Recovery is not a “break” from work. It is the positive result of and productive benefits of work. Your exercise is catabolic: it breaks you down. Your recovery is anabolic: it builds you up. Unfortunately, we have come to view the work as the benefit and result, when it is purely the potential and opportunity for growth and development.
Therefore, as we age, we are told that due to our impending demise, we cannot work as hard, due to the severity of the breakdown it increasingly elicits; and as a result, demands longer and longer from which to recuperate.
Allow me to offer a reframe based upon our modern understanding of the (myofascial) body: as we age, and increase in our consistent discipline with proper technique, and tight focus upon effective mechanics, we yield deeper benefits from the same amount of work. If we reap greater benefits (break down potential) from the same amount of work, then we need longer to fully adapt to receive all of its bountiful results.

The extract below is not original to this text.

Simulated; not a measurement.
{"formula": "Ta4FeRh", "space_group": "P4/mcc", "property": "relaxed structure and formation energy", "method": {"name": "r²SCAN", "program": "our DFT code", "known_error": "On magnetic metals in our tests, it missed measured formation enthalpies by 0.08 eV per atom and volumes by 2% on average. Its competing phases and elements may have used any of our builds. Put on one zero, their energies agreed within 0.13 meV per atom in nine of ten, but about one magnetic run in fifty ended in another state."}, "notes": ["A learned potential took the relaxation's first steps, and DFT finished it. No distortion of lower symmetry was looked for, except any that an order of spins or orbitals brings, so the crystal may be unstable against one.", "The values with spin–orbit coupling rest on a further run, with no atom moved and the spins started along c. All the others leave it out. In our tests on six compounds, our DFT code and VASP differed by 0.01 eV per atom on average in the coupling's effect on the formation energy.", "The hull is built from a list of measured and predicted phases of these elements, in the same method. Most of those were relaxed by a learned potential and then loosely by DFT, which in a few left the potential's cell as it was.", "In our tests the cohesive energies of 22 transition metals missed by 0.4 eV per atom on average, and a compound carries its elements' errors in proportion.", "The states at the Fermi level are averaged over about 0.1 eV.", "The formation energy is relative to bcc Ta, ferromagnetic bcc Fe and fcc Rh.", "Our list of phases has no other structure of this formula, so none was compared.", "r²SCAN puts the magnetic metals Cr, Fe and Co too low in energy beside many of their compounds, so one that has been made can seem unstable, most of all where that element is among its competing phases. In our tests, the formation energies of CoSb, Co₂P, Zr₂Co, HfCo₂, FeGe, FeSi and Cr₃Si lay about 0.1 to 0.2 eV per atom above measured ones, but those of Pt's alloys with Cr or Fe (CrPt₃, FePt, FePt₃ and Fe₃Pt) lay about as far below.", "r²SCAN can give a metal moments that are too large, or that the real one lacks, and can choose the wrong order."], "values": {"formation_energy_eV_per_atom": -0.165, "energy_above_hull_meV_per_atom": 108, "cohesive_energy_eV_per_atom": 7.15, "band_gap_eV": 0.0, "states_at_fermi_level_per_eV_per_atom": 0.67, "unenhanced_sommerfeld_coefficient_mJ_per_K2_per_mol_of_atoms": 1.58, "density_g_per_cm3": 14.98, "volume_Å3_per_atom": 16.3, "magnetic_order": "ferromagnetic", "kind_of_order_is_decided_in_this_method": true, "net_moment_μB_per_formula_unit": 0.79, "formation_energy_with_spin_orbit_eV_per_atom": -0.176, "band_gap_with_spin_orbit_eV": 0.0, "states_at_fermi_level_with_spin_orbit_per_eV_per_atom": 0.71, "dimensions_of_bonding": 3, "is_polar": false, "nearest_neighbours_Å": {"Fe–Fe": 2.54, "Rh–Rh": 2.54, "Ta–Fe": 2.61}, "neighbours": {"Ta": "2 Fe at 2.61 Å, 2 Rh at 2.71 Å and 11 Ta at 2.80 to 3.38 Å", "Fe": "2 Fe at 2.54 Å and 8 Ta at 2.61 Å", "Rh": "2 Rh at 2.54 Å and 8 Ta at 2.71 Å"}, "lowest_mixture_of_other_formulas": [{"formula": "Ta3Rh", "space_group": "Pm-3n", "share_of_atoms": 0.667, "formation_energy_eV_per_atom": -0.364, "structure_is_by_analogy": true}, {"formula": "Ta7Fe6", "space_group": "R-3m", "share_of_atoms": 0.167, "formation_energy_eV_per_atom": -0.089, "structure_is_from": "the Materials Project"}, {"formula": "Ta6Fe7", "space_group": "R-3m", "share_of_atoms": 0.167, "formation_energy_eV_per_atom": -0.094, "structure_is_from": "the Materials Project"}], "energy_above_that_mixture_meV_per_atom": 108}, "structure": {"cell": {"a": 6.202, "c": 5.085}, "sites": [["Ta", "8m", 0.1525, 0.3336, 0], ["Fe", "2a", 0, 0, 0.25], ["Rh", "2c", 0.5, 0.5, 0.25]], "relaxed_in": "r²SCAN", "before_relaxation": {"source": "a calculated one from the Alexandria database", "space_group": "P4/mcc", "cell": {"a": 6.187, "c": 5.182}, "sites": [["Ta", "8m", 0.1511, 0.3294, 0], ["Fe", "2a", 0, 0, 0.25], ["Rh", "2c", 0.5, 0.5, 0.25]]}}, "run_times": {"relaxation_and_ground_state": ["The learned potential PET-OMat, first guess at the structure, which DFT may not use (12 atoms): 10 s on 4 vCPUs (Intel Xeon).", "Our DFT code, r²SCAN single point, 9 runs (12 atoms): from 10 s (250 k-points, light settings) to 64 s (250 k-points, spin-polarised, light settings) on 4 vCPUs (AMD EPYC), summing to 3.6 min.", "Our DFT code, r²SCAN single point, 12 runs (spin-polarised): from 10 s (12 atoms, 432 k-points) to 40 s (24 atoms, 128 k-points, light settings) on 16 vCPUs (AMD EPYC), summing to 4.8 min.", "Our DFT code, r²SCAN relaxation, 8 runs: from 7 s (12 atoms, 180 k-points, 6 steps) to 2.0 min (24 atoms, 96 k-points, spin-polarised, 6 steps) on 16 vCPUs (AMD EPYC), summing to 8.8 min.", "Our DFT code, r²SCAN single point (24 atoms, 128 k-points, spin-polarised, light settings): 46 s on 16 vCPUs (AMD EPYC).", "Our DFT code, r²SCAN single point with band energies (12 atoms, 432 k-points, bands at 115 k-points, spin-polarised): 24 s on 16 vCPUs (AMD EPYC).", "Our DFT code, r²SCAN single point with density of states (12 atoms, 108 k-points, 864-point k-mesh for the density of states, spin-polarised): 13 s on 16 vCPUs (AMD EPYC).", "Our DFT code, r²SCAN+SOC single point with density of states (12 atoms, 108 k-points, 864-point k-mesh for the density of states): 38 s on 16 vCPUs (AMD EPYC).", "Together these used 4.4 vCPU-hours."]}}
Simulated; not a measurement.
{"formula": "Ra2CaPtO6", "space_group": "Fm-3m", "property": "relaxed structure and formation energy", "method": {"name": "r²SCAN", "program": "our DFT code", "known_error": "On oxides and halides in our tests, it missed measured formation enthalpies by 0.07 eV per atom and volumes by 1% on average."}, "notes": ["A learned potential took the relaxation's first steps, and DFT finished it. No distortion of lower symmetry was looked for, except any that an order of spins or orbitals brings, so the crystal may be unstable against one.", "The values with spin–orbit coupling rest on a further run, with no atom moved and the spins started along c. All the others leave it out. In our tests on six compounds, our DFT code and VASP differed by 0.01 eV per atom on average in the coupling's effect on the formation energy.", "The hull is built from a list of measured and predicted phases of these elements, in the same method. Most of those were relaxed by a learned potential and then loosely by DFT, which in a few left the potential's cell as it was.", "In our tests the cohesive energies of 22 transition metals missed by 0.4 eV per atom on average, and a compound carries its elements' errors in proportion.", "The formation energy is relative to bcc Ra, fcc Ca, fcc Pt and O₂ molecules.", "Our list of phases has no other structure of this formula, so none was compared.", "Nearly all the compounds of Ra from which the hull is built are copies of like elements' compounds, so a missing competing phase is likelier than usual.", "Radium has no stable isotope, so this crystal is radioactive.", "Without a U, r²SCAN can turn an insulating oxide or halide with moments into a metal.", "The magnetic orders were compared without spin–orbit coupling, which is strong on Pt, and can change which is lowest.", "r²SCAN can give a metal moments that are too large, or that the real one lacks, and can choose the wrong order."], "caution": "Some of these results are doubtful; see the notes after them.", "structure": {"cell": {"a": 8.469}, "sites": [["Ra", "8c", 0.25, 0.25, 0.25], ["Ca", "4a", 0, 0, 0], ["Pt", "4b", 0.5, 0.5, 0.5], ["O", "24e", 0.2692, 0, 0]], "relaxed_in": "r²SCAN", "before_relaxation": {"source": "a guess, made by putting other elements into another crystal's structure, with its cell estimated from like compounds, by learned potentials and a fit to DFT's volumes", "space_group": "Fm-3m", "cell": {"a": 8.498}, "sites": [["Ra", "8c", 0.25, 0.25, 0.25], ["Ca", "4a", 0, 0, 0], ["Pt", "4b", 0.5, 0.5, 0.5], ["O", "24e", 0.2677, 0, 0]]}}, "values": {"formation_energy_eV_per_atom": -2.131, "energy_above_hull_meV_per_atom": 0, "cohesive_energy_eV_per_atom": 4.9, "band_gap_eV": 0.0, "states_at_fermi_level_per_eV_per_atom": 0.24, "unenhanced_sommerfeld_coefficient_mJ_per_K2_per_mol_of_atoms": 0.57, "density_g_per_cm3": 8.56, "volume_Å3_per_atom": 15.19, "magnetic_order": "ferromagnetic", "kind_of_order_is_decided_in_this_method": true, "net_moment_μB_per_formula_unit": 2.0, "formation_energy_with_spin_orbit_eV_per_atom": -2.145, "band_gap_with_spin_orbit_eV": 0.0, "states_at_fermi_level_with_spin_orbit_per_eV_per_atom": 0.25, "dimensions_of_bonding": 3, "is_polar": false, "nearest_neighbours_Å": {"Pt–O": 1.95, "Ca–O": 2.28, "Ra–O": 3.0}, "neighbours": {"Ra": "12 O at 3.00 Å [RaO₁₂ cuboctahedron]", "Ca": "6 O at 2.28 Å [CaO₆ octahedron]", "Pt": "6 O at 1.95 Å [PtO₆ octahedron]", "O": "1 Pt at 1.95 Å, 1 Ca at 2.28 Å and 4 Ra at 3.00 Å"}, "shortest_distances_of_other_pairs_Å": {"Ra–Ca": 3.67, "Ra–Pt": 3.67}, "lowest_mixture_of_other_formulas": [{"formula": "RaPtO3", "space_group": "P6_3mc", "share_of_atoms": 0.5, "formation_energy_eV_per_atom": -1.671, "structure_is_by_analogy": true}, {"formula": "RaO2", "space_group": "I4/mmm", "share_of_atoms": 0.3, "formation_energy_eV_per_atom": -1.966, "structure_is_by_analogy": true}, {"formula": "CaO", "space_group": "Fm-3m", "share_of_atoms": 0.2, "formation_energy_eV_per_atom": -3.219, "structure_is_from": "the Materials Project"}], "energy_above_that_mixture_meV_per_atom": -62}, "notes_on_the_results": {"notes": ["The states at the Fermi level are averaged over about 0.1 eV. Its bands overlap so little that this average may be what gives it most of them, so they and the Sommerfeld coefficient are only rough.", "Through its 12 O, Ra shares faces with 6 Ra, 4 Ca and 4 Pt, and corners with 12 Ra. Through its 6 O, Ca shares faces with 8 Ra, and corners with 6 Pt. Through its 6 O, Pt shares faces with 8 Ra, and corners with 6 Ca.", "The relaxed crystal is itself among the listed phases, one built by analogy with a form of Ba₂CaPtO₆.", "It has no gap, as the valence and conduction bands overlap, by at least 0.18 eV.", "With spin–orbit coupling it has no gap, as the valence and conduction bands, of both spins together, overlap by at least 0.09 eV. Without it there is none, as they overlap by at least 0.18 eV. The two overlaps come from different k-points, so a change in them needn't all be the coupling's.", "By the formula's charges, its Pt has four 5d electrons, and in an octahedron spin–orbit coupling usually leaves such an ion with no moment (J = 0). So the real crystal may well have no moments on Pt, and no order of them. In our tests K₂OsBr₆ and Ba₂YIrO₆ kept their moments even with the coupling, though both are really non-magnetic (Warzanowski et al., doi:10.1103/PhysRevB.108.125120, 2023; and Hammerath et al., arXiv:1707.06027, 2017)."]}, "run_times": {"relaxation_and_ground_state": ["The learned potential PET-MAD, first guess at the structure, which DFT may not use (10 atoms): 11 s on 4 vCPUs (Intel Xeon).", "Our DFT code, r²SCAN single point, 13 runs: from 3 s (10 atoms, 5×5×5 k-mesh, light settings) to 56 s (20 atoms, 64 k-points, spin-polarised, light settings) on 4 vCPUs, summing to 3.6 min.", "Our DFT code, r²SCAN single point, 3 runs (spin-polarised): from 32 s (40 atoms, 64 k-points, light settings) to 2.8 min (40 atoms, 256 k-points) on 16 vCPUs, summing to 4.0 min.", "Our DFT code, r²SCAN relaxation, 5 runs (spin-polarised): from 32 s (10 atoms, 245 k-points, 6 steps) to 3.0 min (40 atoms, 100 k-points, 5 steps) on 16 vCPUs, summing to 5.5 min.", "Our DFT code, r²SCAN single point with band energies, 4 runs (10 atoms, 1,024 k-points, spin-polarised): from 10 s (bands at 21 k-points) to 36 s (bands at 177 k-points) on 16 vCPUs (Intel Xeon), summing to 79 s.", "Our DFT code, r²SCAN single point with band energies (10 atoms, 1,024 k-points, bands at 5 k-points, spin-polarised): 23 s on 4 vCPUs (AMD EPYC).", "Our DFT code, r²SCAN single point with density of states (10 atoms, 5×5×5 k-mesh, 10×10×10 k-mesh for the density of states, spin-polarised): 20 s on 4 vCPUs (Intel Xeon).", "Our DFT code, r²SCAN+SOC single point with density of states (10 atoms, 5×5×5 k-mesh, 10×10×10 k-mesh for the density of states): 2.1 min on 16 vCPUs (Intel Xeon).", "Our DFT code, r²SCAN+SOC single point with band energies (10 atoms, 5×5×5 k-mesh, bands at 13 k-points): 79 s on 4 vCPUs (AMD EPYC).", "Together these used 3.8 vCPU-hours."]}}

Think of it like the difference between the sinewy innervation of well-used muscle, compared to the soft puffiness of new or unused muscle. The more you use a movement, the more it grooves neuromuscularly. More use = more benefit from work = more recovery time to 100% adapt to the work = more efficient use. In grappling, we call this “drifting” - you work as hard as you can, and then you recover as long as you can.
Imagine that you’re downloading your fitness from the Internet. Think of establishing the “bars” of the signal strength: the stronger you make the signal, the more bandwidth you have to download your new fitness software. If your signal is weak, you can only download very small programs, for little increases in user efficiency. (Of course when we are younger we can also hold a weaker signal longer and eventually become as strong as our elders, too. But we are discussing a different myth right now.)
We don’t have to recover longer as we age because we are in the process of aging’s decline. We GET to recover longer because we are yielding more benefits from the same amount of work we did when we were younger, less disciplined and less focused. Drift all of your benefits up to 100%. Revel in the recovery. You earned it because you’re becoming better for it!